TASK TO COMPLETE: A complete response lists each line of the data below that includes the word "Cmcm".
::: GIVEN RECORDS
Compound	Space group	Case	Theory	Remark	Result	experiment
indium (In)	I4̄3d, cubic	-	r²SCAN+rVV10	-	magnetization M 0.00 μB/atom	-
dicobalt phosphide (Co₂P)	Pnma, orthorhombic	-	r²SCAN	-	crystallographic density D_x 7.75 g cm⁻³; formation energy with respect to competing phases 50 meV atom⁻¹; cohesion energy 4.69 eV/atom; D(E_F) 0.25 per eV per atom	density = 7.55 g/cm³ (theoretical density)
MgCo₂Zn	I4/mmm, tetragonal	-	r²SCAN	the magnetic order is undecided	magnetization M 0.67 μB/atom	-
CsNb₁₃Bi₂	P4/nmm, tetragonal	without spin polarization	r²SCAN+rVV10	-	cell volume per atom 23.9 Å³/atom	-
CsY₃Ga₂Te₄	P2/m, monoclinic	-	HSE	-	calculated VBM–CBM gap 0.00 eV	-
Zr2Ni7	C2/m	-	r²SCAN	-	modulus of rigidity 81 GPa; Young's modulus of elasticity 213 GPa	-
CsPr3Ru4Ir4Sn2Si6	P-4m2	-	r²SCAN	-	ΔH_f -0.81 eV/atom	-
Cs9Ag3As2I6	R-3m	-	r²SCAN+rVV10	-	crystallographic density D_x 4.82 g cm⁻³; formation energy with respect to competing phases 25 meV atom⁻¹; cohesion energy 2.79 eV/atom	-
Ge3SiTe4	Pmn21	-	r²SCAN+rVV10	-	crystallographic density D_x 5.96 g cm⁻³; formation energy with respect to competing phases 110 meV atom⁻¹; cohesion energy 3.32 eV/atom	-
TaMn₇Si₈	R3, rhombohedral	-	r²SCAN	-	ΔH_f -0.28 eV/atom	-
(001)-oriented V₅Si₁₄ surface	C2, monoclinic	-	r²SCAN	-	work function 4.73 eV	-
thallium niobate (TlNbO₃)	P4mm, tetragonal	(110) surface plane	r²SCAN	-	surface energy 0.54 J/m^2	-
(001)-oriented Al₂GeS surface	I4̄2d, tetragonal	-	r²SCAN	-	surface energy 0.98 J/m^2	-
Rh₂InSn₂Sb	Fmm2, orthorhombic	-	r²SCAN	-	modulus of rigidity 53 GPa; Young's modulus of elasticity 140 GPa	-
OsInGa2	P42/mnm	-	r²SCAN+rVV10	-	modulus of rigidity 71 GPa; Young's modulus of elasticity 179 GPa	-
scandium niobate (ScNbO₄)	C2/m, monoclinic	-	r²SCAN	-	ΔH_f -3.35 eV/atom	-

DFT results

compound  space group  system  method  result
triclinic BeAg2GeTe3S  P1  -  rSCAN  conduction-band effective mass 0.30 mₑ
RbHg2ScTe4  I222  +1.5% shear strain between [010] and [100]  HSE06  computed electronic band gap 2.06 eV
tetragonal La5AgS8  I-4  +0.8% (100) biaxial strain  PBEsol  conduction-band effective mass 0.71 mₑ
Sr2Cu2O5  Pbam  +2.4% uniaxial strain along [100]  PET-OMAD-S (machine-learned potential)  elastic strain energy 2.572 meV per atom; uniaxial tensile stress (negative in compression) 2.804 GPa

First-principles data

Formula & Symmetry & System & Functional & Remark & Work function [eV] \\
\hline
CrV2S6 & C2/m, #12 & free-standing 2D crystal, 1L & LDA & doubtful & 5.76 \\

Gd4BiSbS4 in P4/mmm | HISS | net magnetic moment μ 2.8 μ_B/atom
Cu4Ti3 in I4/mmm, tetragonal, +1.5% uniaxial strain along [110], other dimensions held | SOGGA | net magnetic moment μ 0.0 μ_B/atom
Co4Cu5Ni in P2/m, monoclinic | GGA-PBEsol | net magnetic moment μ 0.7 μ_B/atom
CoCu in Pm-3m, cubic | r²SCAN | net magnetic moment μ 0.9 μ_B/atom
AcMnO6Te in P-31c, trigonal | GGA-PBEsol | net magnetic moment μ 0.4 μ_B/atom
S3SeSnV in Pm, monoclinic, on the lattice of TaSnS3Se | r²SCAN+rVV10 | net magnetic moment μ 0.2 μ_B/atom
GaS4V2 in Fd-3m, cubic | r²SCAN (remark: not the ground state) | net magnetic moment μ 0.7 μ_B/atom
V2Nb2S5Se3 in Pm, spins ferromagnetic | SOGGA11 | net magnetic moment μ 0.1 μ_B/atom
YInMn2O7 in Imma | r²SCAN-L | net magnetic moment μ 0.5 μ_B/atom
ordered Hf0.5Zr0.5CoPtZn in P-4m2, tetragonal | r²SCAN | net magnetic moment μ 0.3 μ_B/atom
Co2Ga3RuSc3 in P-62m, hexagonal | r²SCAN (remark: doubtful) | net magnetic moment μ 0.2 μ_B/atom
LiMnAs in P4/nmm, +0.5% biaxial strain in the (100) plane | GGA-PBEsol | net magnetic moment μ 0.0 μ_B/atom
According to N12, Mo4C3 (R3m) has a density of states N(E) averaged over approximately E_F ± 0.2 eV of 0.560 states/eV per atom.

DFT results

EuMnSbF (Pmmn), at 3 gigapascals; HSE06; calculated lowest direct band-gap energy E_dir 1.123 eV; largest single-site spin moment (m_max) 6.694 μB
In2Al5As6Sb (R3m); r2SCAN+D3(BJ); calculated lowest direct band-gap energy E_dir 0.213 eV
Ir4Sb4TeSe3 (R3); HSE06; calculated lowest direct band-gap energy E_dir 1.936 eV
Zn6Te5S (Cm), +1% (001) biaxial strain; HSE06+D3(BJ); calculated lowest direct band-gap energy E_dir 1.370 eV; energy difference ΔE with respect to the unstrained lattice 1.752 meV per atom; average in-plane normal stress (+ tensile, − compressive) 1.088 GPa
RbCdClBr2 (P2_1/m), +1.5% (001) biaxial strain; HSE06; calculated lowest direct band-gap energy E_dir 4.291 eV
SbOF (Pna2_1); GLLB-SC; calculated lowest direct band-gap energy E_dir 5.983 eV
HfZrSnS6 (R3); LDA; calculated lowest direct band-gap energy E_dir 0.884 eV
YScAu2O6 (P2/m); evGW0@r2SCAN; calculated lowest direct band-gap energy E_dir 2.444 eV
KPF6 (Fm-3m); TPSSh; calculated lowest direct band-gap energy E_dir 8.870 eV
InAlSTe (Pm), +1% (001) biaxial strain; r2SCAN0; calculated lowest direct band-gap energy E_dir 2.770 eV
inverse perovskite Ca3SnO, -0.75% (111) biaxial strain; B1WC; calculated lowest direct band-gap energy E_dir 0.555 eV; energy difference ΔE with respect to the unstrained lattice 1.469 meV per atom; average in-plane normal stress (+ tensile, − compressive) -1.183 GPa
In4GaAs4Sb (I-4m2), +1.5% (001) biaxial strain; PBE0; calculated lowest direct band-gap energy E_dir 0.487 eV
First-principles data

With HSE06 hybrid DFT, we obtain for Ba<sub>2</sub>YPaO<sub>6</sub> [Fm-3m] (at 10 GPa) a calculated band gap of 5.47 eV.
In the lab, Ba0.5Sr0.5TiO3 (alloy, Pm-3m) shows an optical gap of 3.2 eV (film, spin-coated at 8000 rpm on Si, annealed at 850 C, Tauc plot from reflectance). Calculations on BaSrTi2O6 [Amm2] (+3% biaxial strain in the (001) plane, other dimensions held) with HSE06 hybrid DFT yield a calculated band gap of 3.58 eV.
Calculations on vacancy-ordered double perovskite Rb<sub>2</sub>PdCl<sub>6</sub> [Fm-3m] with GW (G0W0 from PBE) yield a calculated band gap of 3.59 eV.
Calculations on Co<sub>3</sub>IrSi<sub>8</sub> [C2/m] with GGA-PBEsol yield a calculated band gap of 0.00 eV.
With GGA-PBE, we obtain for Pd<sub>3</sub>Rh<sub>3</sub>SbBi<sub>5</sub> [Cm] (-1.2% axial strain in the [010] direction) a calculated band gap of 0.00 eV.
In experiments on unstrained ZnIn2S4 (hexagonal, P63mc), the band gap is 2.4 eV (powder, UV-vis diffuse reflectance). With HSE06+D3(BJ)-ATM, we obtain for ZnIn2S4 [P63mc] (-3% uniaxial strain along [1-100], other dimensions held) a calculated band gap of 1.01 eV.
With GGA-PBE, we obtain for Cs<sub>2</sub>LiSbBr<sub>6</sub> [Amm2] (+1.5% [001]/[100] shear strain) a calculated band gap of 0.59 eV.
With HSE06 hybrid DFT, we obtain for B<sub>6</sub>N<sub>5</sub>As [Cm] a calculated band gap of 1.41 eV.
Calculations on LaBrCl<sub>2</sub> [Pm] with PBEsol0 yield a calculated band gap of 5.85 eV.
Calculations on Zn2CdPb [F-43m] with GGA-PBEsol yield a calculated band gap of 0.00 eV.
With HSEsol, we obtain for ordered Sn<sub>0.2</sub>Si<sub>0.3</sub>Ge<sub>0.5</sub> [I-4m2] (+3% (100) biaxial strain, out-of-plane dimension fixed) (remark: doubtful: the step to a band edge, which was taken from another method's bands, may not hold here) a calculated band gap of 0.27 eV.
When unstrained SiO2 (α-quartz, P3121) is measured, the band gap is 8.9 eV. Calculations on orthorhombic tridymite (SiO<sub>2</sub>) [C222<sub>1</sub>] (uniaxially strained by +1.5% along [100], zero transverse strain) with HSE06@PBE yield a calculated band gap of 7.31 eV.
In experiments on unstrained Zr0.5Ti0.5O2 (alloy, Pbcn), the band gap is 3.65 eV (diffuse reflectance at room temperature). Calculations on ordered Zr<sub>0.5</sub>Ti<sub>0.5</sub>O<sub>2</sub> [Cmmm] (+1% biaxial strain parallel to (001)) with r2SCANh yield a calculated band gap of 3.31 eV.
With r2SCAN meta-GGA, we obtain for ZrVSe<sub>4</sub> [Pc] (-3.6% biaxial strain parallel to (001)) a calculated band gap of 0.00 eV.
Calculations on Nb<sub>3</sub>Mo<sub>3</sub>AgAl [Pmm2] (+2.4% axial strain in the [010] direction) with WC yield a calculated band gap of 0.00 eV.
Calculations on TiO [P4<sub>2</sub>/mmc] (at 10 GPa) with DFT-LDA yield a calculated band gap of 0.00 eV.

Formula  Symmetry  Functional  Volume per atom [A^3/atom]
tetragonal KCuAl₂Te₄  I4₁/acd  DFT (r2SCAN)  33.3
Ge2TeSe2  P4/nmm  vdW-DF3-opt2  25.4
ScPtSi  Pnma  DFT (r2SCAN)  16.6
trigonal Bi₂CdSnS₅  P3m1  DFT (r2SCAN)  25.1
cubic Ca₆HfO₈  Fm-3m  DFT (r2SCAN)  14.4
Na6GaH8  Fm-3m  DFT-PBEsol  13.7
rhombohedral MgSc₃Ti₉N₁₄  R3  DFT (r2SCAN)  10.2
rhombohedral ZnGe₄Se₅  R3m  r2SCAN+rVV10  23.2
CaBi3O6  R-3  DFT (r2SCAN)  16.1
orthorhombic Cd₃MnO₄  Pmn2₁  r2SCAN+U  15.5
Hf3(BO3)4  I-43d  DFT (r2SCAN)  11.5
Zn11SiSb9As  P1  DFT (r2SCAN)  23.3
r2SCAN run on Sr3CuZn3 (C2/m) finished: K0 = 31 GPa
r2SCAN run on CaNb3O6 (Immm), (110) surface finished: non-dissociative H2 adsorption energy with the r2SCAN functional = -0.15 eV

First-principles data

At the AM05 level, the Y-Hf-Ru compound YHfRu2 (P4/mmm) shows a volume of 17.7 Å³ per atom.

At the SevenNet-0 (machine-learned potential) level, Al2B3N3P2 (Cm) (under 20 GPa pressure) shows a volume of 8.7 Å³ per atom.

Task: estimate the PBE result for Mo substituting for Cr in C15 NbCr2 (Fd-3m) (1 in 16) (remark: doubtful).
Answer: DOS within ~0.4 eV of E_F 1.043 states/eV per atom

Task: estimate the PBE result for orthorhombic Pb2SnSiGe4 (Amm2).
Answer: DOS within ~0.4 eV of E_F 0.165 states/eV per atom

Q: What does PBE give for A15 PtNb3 (remark: doubtful)?
A: The DOS within ~0.4 eV of E_F is 1.038 states/eV per atom.

Task: estimate the BLYP result for a palladium atom occupying a copper lattice site (Pd_Cu) in cubic CuBe2 (Fd-3m) (x_Pd = 12.5%).
Answer: DOS within ~0.4 eV of E_F 0.175 states/eV per atom

Task: estimate the AM05 result for a lead atom occupying a germanium lattice site (Pb_Ge) (next to 6 Ni and 2 Si) in monoclinic Ni7PdGe4Si4 (Pm) (x_Pb = 12.5%).
Answer: DOS within ~0.4 eV of E_F 0.324 states/eV per atom

Task: estimate the SCAN result for Ga3NPAs (P3m1).
Answer: DOS within ~0.4 eV of E_F 0.075 states/eV per atom

Q: What does PBEsol give for tetragonal Mo3B2 (P4/mbm)?
A: The DOS within ~0.4 eV of E_F is 0.544 states/eV per atom.

Task: estimate the PBEsol result for hexagonal Pt6GeGa2 (P-6).
Answer: DOS within ~0.4 eV of E_F 0.440 states/eV per atom

Task: estimate the PBE+D3(BJ) result for an iodine atom occupying a sulfur lattice site (I_S) (next to 3 Mo) in trigonal MoNbS2Se2 (P3m1) (-0.8% (0001) epitaxial strain, dopant fraction 1/8).
Answer: DOS within ~0.4 eV of E_F 0.354 states/eV per atom

Q: What does LDA give for the (11-20) surface of PdSe (P63/mmc) (7.6 Å film)?
A: The DOS within ~0.4 eV of E_F is 0.583 states/eV per atom.

Q: What does PBEsol give for In substituting for Sn in Ca2SnGe (Amm2) (25% In)?
A: The DOS within ~0.4 eV of E_F is 0.432 states/eV per atom.

Q: What does PBE give for TaNbCo4 (P-3m1)?
A: The DOS within ~0.4 eV of E_F is 1.472 states/eV per atom, the spin polarisation in the vicinity of the Fermi level is -9.06 % and the highest spin magnetic moment among all atomic sites is 0.805 μ_B.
HSE06 ΔSCF on r2SCAN+rVV10 geometries run on bare (-111) surface of monoclinic ZrO2, surface Zr atom (bonded to 6 O, and to N of the adsorbate; 0.8 Å below the adsorbate-free surface's top heavy atom) beside intact adsorbed SiMe3(NMe2), coverage = 0.75/nm2 (remark: its lab check passed, but had no case like this; its calibration, in a metal, may not carry over; less sure for a transition metal in a compound) finished: BE(Zr 3d5/2) relative to E_vac of the surface prior to adsorption (single-line experimental calibration) = 186.65 eV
Computed values

Formula	Space group	Case	Functional	Result	experimental value
Bi8B27O36F9	P1	-	r2SCAN+rVV10	volume 13.2 Å³ per atom	-
Cd3SeI4	P1	-	HSE06	calculated least direct gap 2.99 eV; density 4.73 g/cm³; energy above competing phases 34 meV/atom	-
orthorhombic BrIrTe	Pmn21, #31	-	r2SCAN+rVV10	density 8.90 g/cm³; cohesive energy 4.01 eV/atom; states at Fermi level 0.012 per eV per atom	-
LuFeNi	Imma	-	r2SCAN	net moment 0.83 μB per atom	-
hexagonal As3CuK3Zn2	P-62m, #189	-	r2SCAN+rVV10	energy of formation -0.48 eV per atom	-
tetragonal Na3PS4	-	-	r2SCAN	volume 21.3 Å³ per atom	volume 21.44 Å³/atom (300 K, diffraction)
orthorhombic Br2Cl2Ru	Cmmm, #65	-	r2SCAN+rVV10	largest atomic moment 1.20 μB; magnetisation 0.00 T; lead of parallel spins over the best other order -12 meV per magnetic atom	-
tetragonal Al3BLa	I4mm, #107	-	PBE	net moment 0.00 μB per atom	-
tetragonal Cs2O	P42/mnm, #136	-	r2SCAN+rVV10	density 4.63 g/cm³; cohesive energy 2.57 eV/atom	Cs2O (R-3m): density 4.65 g/cm³, cohesive energy 723 kJ/mol (atomization energy of the solid, per formula unit)
BaTiS2	P21/m	-	r2SCAN	volume 24.0 Å³ per atom	-
orthorhombic BCu3S3	Cmc21, #36	-	r2SCANh	net moment 0.00 μB per atom	-
La2CdBi4	I-4m2	no spin	r2SCAN	density 8.86 g/cm³; cohesive energy 3.33 eV/atom; states at Fermi level 0.40 per eV per atom	-
triclinic CuF6MnRb	P-1, #2	-	r2SCAN	density 3.86 g/cm³; energy above competing phases 12 meV/atom; cohesive energy 4.06 eV/atom	-
orthorhombic Cl7CsNb2	Fdd2, #43	-	HSE06	largest atomic moment 0.82 μB; magnetisation 0.00 T	-
orthorhombic H2MgO5P2	Fdd2, #43	-	PBE	density 1.19 g/cm³; energy above competing phases 32 meV/atom; cohesive energy 4.68 eV/atom	-
orthorhombic IrNi2Si	Imma, #74	-	r2SCAN	volume 11.7 Å³ per atom	-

Calculations on niobium pentoxide (C2/m) with DD-RSH-CAM (remark: doubtful: a label or description may not fit the structure that was computed) yield a calculated maximum gap around the Fermi energy of 5.695 eV and a calculated HOMO-LUMO energy gap ΔE_HL of 5.695 eV. Measurements on Nb2O5 (phase not stated) find a band gap of 3.4 eV (approximate).
With DD-PBE0, we obtain for a Zr substitutional on Pt in PtSn3S3Se5 (P3m1) (1 out of 4) a calculated maximum gap around the Fermi energy of 1.090 eV and a calculated HOMO-LUMO energy gap ΔE_HL of 1.090 eV.
With HISS, we obtain for a nanosheet of rhodium(III) bromide a calculated maximum gap around the Fermi energy of 3.642 eV and a calculated HOMO-LUMO energy gap ΔE_HL of 3.642 eV.
Calculations on a Ga substitutional on Si (site 2 of 3) in silica (C2/m) (1 out of 12) with HSE06 yield a calculated maximum gap around the Fermi energy of 6.566 eV, a calculated HOMO-LUMO energy gap ΔE_HL of 0.428 eV, a total spin magnetic moment of the cell of 1 μB and a largest local magnetic moment (spin contribution) of 0.283 μB. Experiment gives undoped SiO2 (amorphous, fused silica) a band gap of 8.9 eV.
Calculations on MnIn2TeO8 (Cmmm) with revM11 yield a calculated maximum gap around the Fermi energy of 7.415 eV, a calculated HOMO-LUMO energy gap ΔE_HL of 7.415 eV and a largest local magnetic moment (spin contribution) of 3.066 μB.
Calculations on neutral Li at an interstitial site in AlGa3P2As2 (Pm) (32-atom supercell) with r2SCAN+D4 yield a calculated maximum gap around the Fermi energy of 1.684 eV and a calculated HOMO-LUMO energy gap ΔE_HL of 0.000 eV.
Calculations on a neutral Al vacancy (site 2 of 3) in InGaAl3P5 (P1) (40-atom cell) with mBJ yield a calculated maximum gap around the Fermi energy of 1.217 eV and a calculated HOMO-LUMO energy gap ΔE_HL of 0.678 eV.
With PBEsol, we obtain for a F substitutional on O (site 4 of 4) in monazite-type calcium selenate (1 out of 16) a calculated maximum gap around the Fermi energy of 2.553 eV and a calculated HOMO-LUMO energy gap ΔE_HL of 0.532 eV.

DFT results

hexagonal Zr4Ta3 (P6/mmm) was studied in DFT (r2SCAN), where its V/N equals 21.0 A^3/atom.

Within DFT (r2SCAN), orthorhombic Sr3H5F (Cmcm) is found to have a V/N of 15.7 A^3/atom.

Within DFT (r2SCAN), Zr2PdZn2 (C2/m) is found to have a V/N of 17.7 A^3/atom.

Within r2SCAN+rVV10, rhombohedral KPb2InCl6 (R3) is found to have a V/N of 30.6 A^3/atom.

trigonal LaPtAlO6 (P312) was studied in DFT (r2SCAN), where its V/N equals 13.0 A^3/atom.

Within DFT (r2SCAN), La3Ga5HfO14 (P321) is found to have a V/N of 13.4 A^3/atom.

BaRhS2 (Cmcm) was studied in r2SCAN+rVV10, where its V/N equals 24.4 A^3/atom.

Within DFT (r2SCAN), tetragonal V3W2Ru (P4/mmm) is found to have a V/N of 14.1 A^3/atom.

tetragonal Y4HfIr5 (P4/mmm) was studied in DFT (r2SCAN), where its V/N equals 19.4 A^3/atom.

Within DFT (r2SCAN), hexagonal FrAcO2 (P63/mmc) is found to have a V/N of 23.5 A^3/atom.

Within DFT (r2SCAN), tetragonal Ba2CuWO6 (I4/mmm) is found to have a V/N of 13.5 A^3/atom. In the lab, Ba2CuWO6 (I4/m) shows a volume of 13.37 Å³/atom (diffraction).

Within DFT (r2SCAN), tetragonal Sr2Mg4Ag3Zn (P-4m2) is found to have a V/N of 24.9 A^3/atom.

Within r2SCAN+U, monoclinic Ag2FeTeO6 (P21/c) is found to have a V/N of 11.4 A^3/atom.

orthorhombic Sr7Al4Sn9 (Fmm2) was studied in DFT (r2SCAN), where its V/N equals 31.1 A^3/atom.

Within DFT (r2SCAN), monoclinic Ba2Au6InGa (C2/m) is found to have a V/N of 26.0 A^3/atom.

Within r2SCAN+rVV10, triclinic Ca(ClO4)2·4H2O (P-1) is found to have a V/N of 10.1 A^3/atom.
::::::
EXERCISE RESPONSE:
Within DFT (r2SCAN), orthorhombic Sr3H5F (Cmcm) is found to have a V/N of 15.7 A^3/atom.
BaRhS2 (Cmcm) was studied in r2SCAN+rVV10, where its V/N equals 24.4 A^3/atom.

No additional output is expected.